FIRST Contortions

I’m a manufacturing/electronics/design/theory mentor on a FIRST Robotics team. The last six weeks have literally been a blur. This post is a sleep-deprived ramble.

You’ve been warned.

I wake up at 5am to get ready for work, I head over to the high school for 4pm, and then I’m back home in bed for 11pm. Wash, rinse, repeat.

And I love it.

I love that the students are excited. I love that year after year after year, they surprise me. I love that the alumni come back and help out with the newbies, themselves turning into leaders with the new batch of newbs the following year. These kids are getting an experience I never had. These kids have never had people work with them some closely before in their lives. These kids have ideas that matter, working on a project that challenges many a masters student.

I’ve seen mentors from the local universities show up, take a week or two off, and come back with a ‘solution’ they had to a problem we experienced the last time they were there, only to be blown away at the progress. ‘Oh yea, that thing we had that issue with? We scrapped the whole design the next day. This is our fourth iteration. Welcome to FIRST.’

Seeing grade nine students blow the pants off of senior engineering students is a thing of real beauty.

 

Anyways, the Tek 7854 ROM board redesign has been woven between those precious minutes between ‘rinse’ and ‘repeat.’ I’ve ransacked my personal library, pulling out all my digital design texts to try and jumpstart the librarian in my mind-palace.

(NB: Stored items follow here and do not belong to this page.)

The strained slab of P-62m CaAgP(10-10) alone (24 Ag, 24 Ca and 24 P atoms), relaxed in r2SCAN+rVV10:
72
Lattice="0 8.2256 0 -7.1236 -4.1128 0 0 0 35.84" pbc="T T F"
P -6.432 -2.404 6.736
P -2.872 -0.346 6.736
Ca -4.274 2.079 6.719
Ca -0.711 4.132 6.719
Ag -3.854 5.462 6.887
Ag -0.293 7.518 6.887
Ag -5.086 -0.626 8.211
Ag -1.525 1.429 8.211
P -6.396 1.64 8.598
P -2.834 3.697 8.598
Ca -5.686 4.525 9.183
Ca -2.124 6.582 9.182
Ca -3.877 1.393 10.228
Ca -0.315 3.449 10.228
P -4.619 -1.426 10.753
P -1.057 0.631 10.753
Ag -6.855 2.435 11.219
Ag -3.292 4.493 11.22
Ca -6.083 -3.003 12.736
Ca -2.521 -0.947 12.736
Ag -5.505 0.099 12.736
Ag -1.944 2.155 12.736
P -4.628 2.689 12.735
P -1.066 4.746 12.735
Ag -6.856 2.432 14.265
Ag -3.294 4.488 14.265
P -4.626 -1.426 14.759
P -1.064 0.631 14.759
Ca -3.895 1.414 15.235
Ca -0.333 3.47 15.235
Ca -5.675 4.498 16.308
Ca -2.114 6.555 16.308
P -6.406 1.66 16.783
P -2.844 3.716 16.783
Ag -5.073 -0.652 17.278
Ag -1.511 1.405 17.278
P -6.409 -2.452 18.807
P -2.847 -0.395 18.807
Ca -4.302 2.138 18.808
Ca -0.74 4.194 18.808
Ag -3.724 5.239 18.808
Ag -0.163 7.296 18.808
Ag -5.075 -0.653 20.337
Ag -1.513 1.404 20.337
P -6.407 1.659 20.831
P -2.845 3.715 20.831
Ca -5.676 4.498 21.306
Ca -2.114 6.555 21.306
Ca -3.895 1.414 22.38
Ca -0.333 3.47 22.38
P -4.625 -1.425 22.855
P -1.064 0.632 22.855
Ag -6.854 2.433 23.349
Ag -3.292 4.489 23.349
P -4.64 2.714 24.799
P -1.078 4.77 24.799
Ca -6.093 -2.998 24.897
Ca -2.531 -0.941 24.897
Ag -5.508 0.102 24.861
Ag -1.947 2.159 24.861
Ag -6.876 2.463 26.369
Ag -3.314 4.519 26.369
P -4.61 -1.454 26.927
P -1.048 0.602 26.927
Ca -3.973 1.55 27.297
Ca -0.411 3.607 27.297
Ca -5.63 4.423 28.594
Ca -2.069 6.479 28.594
P -6.472 1.764 28.849
P -2.91 3.821 28.849
Ag -5.246 -0.348 29.115
Ag -1.684 1.709 29.115

The interface (24 Ag, 48 Al, 24 Ca, 72 O and 24 P atoms), relaxed in r2SCAN+rVV10:
192
Lattice="0 8.2256 0 -7.1236 -4.1128 0 0 0 53.76" pbc="T T F"
Al -2.374 -1.37 6.864
Al -4.748 2.742 6.864
Al 0.001 2.742 6.864
O -6.32 -2.845 7.057
O -4.053 -1.332 7.056
O -6.249 0.062 7.057
O -1.5 0.062 7.057
O -3.945 1.268 7.057
O -6.427 2.781 7.056
O -1.678 2.781 7.056
O -3.874 4.175 7.057
O -1.571 5.381 7.057
Al -2.374 1.37 7.94
Al -4.749 5.483 7.94
Al 0 5.483 7.94
Al -4.749 0 8.203
Al 0 0 8.203
Al -2.374 4.112 8.203
O -5.489 -1.463 9.203
O -3.112 0.089 9.204
O -5.646 1.371 9.205
O -0.896 1.371 9.205
O -3.115 2.649 9.203
O -5.486 4.202 9.204
O -0.737 4.202 9.204
O -3.271 5.484 9.205
O -0.74 6.762 9.203
Al -4.749 2.741 10.078
Al 0 2.741 10.078
Al -2.374 6.854 10.078
Al -4.749 -2.742 10.535
Al -2.375 1.371 10.535
Al 0 5.484 10.535
O -6.396 -2.631 11.381
O -3.829 -1.371 11.381
O -6.396 -0.111 11.381
O -1.647 -0.111 11.381
O -4.022 1.482 11.381
O -6.203 2.742 11.381
O -1.454 2.742 11.381
O -4.022 4.001 11.381
O -1.647 5.595 11.381
Al -4.749 0 12.219
Al 0 0 12.219
Al -2.374 4.113 12.219
Al -2.374 -1.371 12.701
Al -4.749 2.742 12.701
Al 0 2.742 12.701
O -5.476 -1.259 13.54
O -3.295 0 13.54
O -5.476 1.26 13.54
O -0.727 1.259 13.54
O -3.102 2.853 13.54
O -5.669 4.113 13.54
O -0.92 4.113 13.54
O -3.102 5.372 13.54
O -0.727 6.966 13.54
Al -4.749 -2.742 14.378
Al -2.374 1.371 14.378
Al 0 5.484 14.378
Al -4.749 0 14.86
Al 0 0 14.86
Al -2.374 4.113 14.86
O -6.203 -2.742 15.698
O -4.022 -1.482 15.698
O -6.396 0.111 15.698
O -1.647 0.111 15.698
O -3.829 1.371 15.698
O -6.396 2.63 15.698
O -1.647 2.631 15.698
O -4.022 4.224 15.698
O -1.454 5.484 15.698
Al -2.374 -1.371 16.536
Al -4.749 2.742 16.536
Al 0 2.742 16.536
Al -4.749 -2.742 17.019
Al -2.374 1.371 17.019
Al 0 5.484 17.019
O -5.669 -1.371 17.857
O -3.102 -0.111 17.857
O -5.476 1.482 17.857
O -0.727 1.482 17.857
O -3.295 2.742 17.857
O -5.476 4.001 17.857
O -0.727 4.001 17.857
O -3.102 5.595 17.857
O -0.92 6.855 17.857
Al -4.769 -0.037 18.706
Al -0.013 0.032 18.729
Al -2.349 4.116 18.711
Al -4.749 2.739 19.051
Al -2.37 -1.359 19.207
Al -0.002 2.751 19.214
O -6.391 -2.856 20.017
O -4.017 -1.211 19.997
O -6.201 0.041 19.996
O -1.647 2.836 20.04
O -1.621 5.371 19.98
O -1.454 0.017 20.081
O -6.309 2.812 20.107
O -3.925 4.033 20.071
O -4.027 1.397 20.174
Al -4.775 -2.7 21.039
Al -0.023 5.462 21.023
Al -2.315 1.385 21.17
Al -4.736 -0.011 21.345
Al -2.324 4.119 21.32
Al -0.017 0.047 21.384
Al -4.728 2.743 21.587
O -3.236 5.47 21.978
O -5.472 -1.409 22.094
O -5.619 1.358 22.208
O -3.09 2.734 22.206
O -5.529 4.176 22.181
O -0.767 4.239 22.16
O -0.75 6.835 22.224
O -3.167 0.081 22.3
O -0.801 1.409 22.281
Al -7.019 -1.229 22.839
Al -2.445 6.755 22.793
Ca -6.949 1.943 24.266
Ag -4.05 3.81 24.356
Ag -0.774 1.064 24.611
Ca -3.793 0.345 24.919
P -6.516 -0.699 25.027
P -2.721 5.897 24.957
Ca -5.36 -2.757 26.429
Ca -1.868 3.505 26.391
P -4.748 2.612 26.536
P -1.194 0.605 26.899
Ag -6.037 0.436 27.304
Ag -2.416 6.629 27.323
Ca -6.799 3.124 28.75
P -4.721 -1.433 28.841
Ca -3.289 1.103 28.774
Ag -0.278 2.13 28.849
P -1.152 4.73 28.848
Ag -3.811 4.211 28.879
Ag -6.056 0.36 30.329
Ag -2.494 6.529 30.329
P -1.158 0.613 30.824
P -4.72 2.669 30.824
Ca -5.457 -2.714 31.299
Ca -1.895 3.455 31.299
Ca -3.676 0.37 32.372
Ca -0.114 6.54 32.372
P -6.499 -0.416 32.847
P -2.937 5.753 32.847
Ag -0.711 1.386 33.342
Ag -4.273 3.443 33.342
Ca -5.033 -2 34.872
Ag -2.058 -0.949 34.872
Ag -5.62 1.108 34.872
P -2.938 1.643 34.871
P -6.5 3.7 34.871
Ca -1.472 4.17 34.872
Ag -0.713 1.388 36.401
Ag -4.275 3.444 36.401
P -6.5 -0.416 36.895
P -2.939 5.753 36.895
Ca -3.676 0.371 37.371
Ca -0.114 6.54 37.371
Ca -5.457 -2.714 38.444
Ca -1.895 3.455 38.444
P -1.157 0.612 38.919
P -4.718 2.669 38.919
Ag -6.054 0.358 39.414
Ag -2.492 6.527 39.414
P -4.719 -1.441 40.943
Ca -3.253 1.085 40.943
Ag -0.277 2.136 40.944
Ca -6.814 3.141 40.943
Ag -3.839 4.192 40.944
P -1.157 4.728 40.943
Ag -6.056 0.36 42.473
Ag -2.494 6.529 42.473
P -1.155 0.61 42.935
P -4.717 2.666 42.935
Ca -5.468 -2.742 43.438
Ca -1.907 3.427 43.438
Ca -3.654 0.398 44.478
Ca -0.093 6.567 44.478
P -6.505 -0.426 45.078
P -2.943 5.743 45.078
Ag -0.703 1.397 45.473
Ag -4.265 3.453 45.473
Ag -1.942 -0.757 46.809
Ag -5.504 1.3 46.809
Ca -5.08 -2.066 46.943
Ca -1.519 4.103 46.943
P -2.921 1.66 46.961
P -6.483 3.716 46.961

The strained slab of P-62m CaAgP(10-10) alone (24 Ag, 24 Ca and 24 P atoms), relaxed in r2SCAN+rVV10:
72
Lattice="0 8.2256 0 -7.1236 -4.1128 0 0 0 35.84" pbc="T T F"
Ag -0.56 1.677 6.711
Ag -4.122 3.734 6.712
P -6.46 -0.317 7.002
P -2.898 5.853 7.002
Ca -3.729 0.301 7.215
Ca -0.168 6.47 7.215
Ca -5.39 -2.575 8.53
Ca -1.828 3.594 8.53
P -1.184 0.595 8.893
P -4.746 2.651 8.893
Ag -6.035 0.422 9.458
Ag -2.474 6.59 9.458
Ca -3.263 1.108 10.931
Ca -6.825 3.165 10.931
P -4.72 -1.416 11.021
Ag -0.293 2.143 10.985
Ag -3.854 4.199 10.986
P -1.158 4.753 11.022
Ag -6.065 0.369 12.488
Ag -2.503 6.539 12.488
P -1.167 0.622 12.982
P -4.729 2.679 12.982
Ca -5.466 -2.704 13.457
Ca -1.904 3.465 13.457
Ca -3.685 0.38 14.531
Ca -0.123 6.549 14.531
P -6.508 -0.406 15.006
P -2.947 5.763 15.006
Ag -0.72 1.396 15.501
Ag -4.282 3.453 15.501
Ca -5.043 -1.99 17.03
Ag -2.068 -0.939 17.031
Ag -5.629 1.117 17.031
P -2.947 1.653 17.029
P -6.509 3.71 17.029
Ca -1.481 4.179 17.03
Ag -0.722 1.398 18.56
Ag -4.284 3.454 18.56
P -6.51 -0.406 19.054
P -2.948 5.763 19.054
Ca -3.685 0.38 19.529
Ca -0.123 6.55 19.529
Ca -5.466 -2.704 20.603
Ca -1.904 3.465 20.603
P -1.166 0.622 21.078
P -4.728 2.679 21.078
Ag -6.063 0.368 21.572
Ag -2.501 6.537 21.572
P -4.728 -1.431 23.101
Ca -3.262 1.095 23.102
Ag -0.287 2.146 23.103
Ca -6.824 3.151 23.102
Ag -3.849 4.202 23.103
P -1.166 4.738 23.101
Ag -6.065 0.369 24.631
Ag -2.503 6.539 24.631
P -1.165 0.62 25.094
P -4.727 2.676 25.094
Ca -5.478 -2.732 25.596
Ca -1.916 3.437 25.596
Ca -3.664 0.407 26.637
Ca -0.102 6.577 26.637
P -6.515 -0.416 27.237
P -2.953 5.753 27.237
Ag -0.712 1.407 27.632
Ag -4.274 3.463 27.632
Ag -1.952 -0.747 28.967
Ag -5.513 1.309 28.967
Ca -5.09 -2.056 29.102
P -2.93 1.67 29.119
P -6.492 3.726 29.119
Ca -1.528 4.113 29.102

I sat one night and seriously thought about what I wanted to do. I want to fix my oscilloscope. I want it to work. I want to love it and to squeeze it and to call it George. I pulled out the service manual I’ve found and polled the internet for information. Quickly I found that the ROM board I had, developed in the ’70s, varied vastly from the one designed in 1989 (and why not). Where my ROM board had four flash chips and a special flash chip that stored the lookup table, the revised board had only two chips with the image and no ‘decoder ring.’ Furthermore where my oscilloscope has 43 chips on its RAM board, the revised version has only two SRAM chips.

Both boards share address and data busses, both board have buffers, both boards have supporting CS logic chips, and both boards have local voltage regulators. The revised oscilloscope has a single board, with a single set of buffers, a single set of support logic ICs, and a single set of V-regs. This is all stuffed onto the A28 RAM card, leaving the position occupied for the original ROM card open.

Ok, so, in my oscilloscope there are four ROM ICs, organized in pairs; the first two ROMs storing data from address 0 to 7, and the second pair storing data from address 8 to 15. The CPU is a TI TMS9900 and the memory addressing layout is organized as shown:

How the CPU sees its two ROMs
How the CPU sees its two ROMs

So one pair of chips stores the even bytes, and the other pair, the odd. The CPU basically sees this, from what I understand:

The 8-bit odd byte file might have data:
x00 0101 0101
x01 0010 0010

And the 8-bit even byte file might have data:
x00 1010 1010
x01 1101 1101

So, the combined 16-bit file would look like this:
x00 1010 1010 0101 0101
x01 1101 1101 0010 0010

I think I can make a single file from two ROM images, keeping the hardware simple, and the software flexible. I had a couple Teensy 3.0 uCs on hand, and two Teensy 3.1 uCs on the way. Next step is to try and see if I can load my merged ROM image onto one of these uCs, hijack the data and address lines, and see if I can get my oscilloscope to kick. I’ll make up a script to fold the images into one another.

I’ll need to develop my own PCB, because why not. Unfortunately I couldn’t find what the edge connector pinout was. This was simple enough to figure out; here are my findings:

Tektronix 7854 A28 board edge connector pin assignment
Tektronix 7854 A28 board edge connector pin assignment

The next steps are to sit down and create a custom part in Eagle PCB, or maybe give KiCAD a try. Here is a terrible CAD representation of the somewhat odd dimensions I’m dealing with:

Physical dimensions of the the Tektronix 7854 A28 RAM board
Physical dimensions of the the Tektronix 7854 A28 RAM board

The units are inches (ignore the extra digits), but some of the numbers translate to metric quite nicely (9.7842 ~=248.5mm, 4.9023 ~= 124.5mm, 0.080″ = 2.0mm, 0.2968 ~= 7.5mm) while others, such as the tabs on the top, don’t ( 4.933″ – 4.3292″ ~= 15.336mm, 8.638″ – 8.0341″ ~= 15.339mm; they’re close, so that’s nice at least).

Hopefully I’ll have this part made up in the next week or two (I’ve only accumulated an hour or two worth of time to work on this over the last week) and I’ll be able to cut a prototype board at work.

 

So, that’s where my life is right now.

 

If the women don’t find you handsome, they should at least find you handy.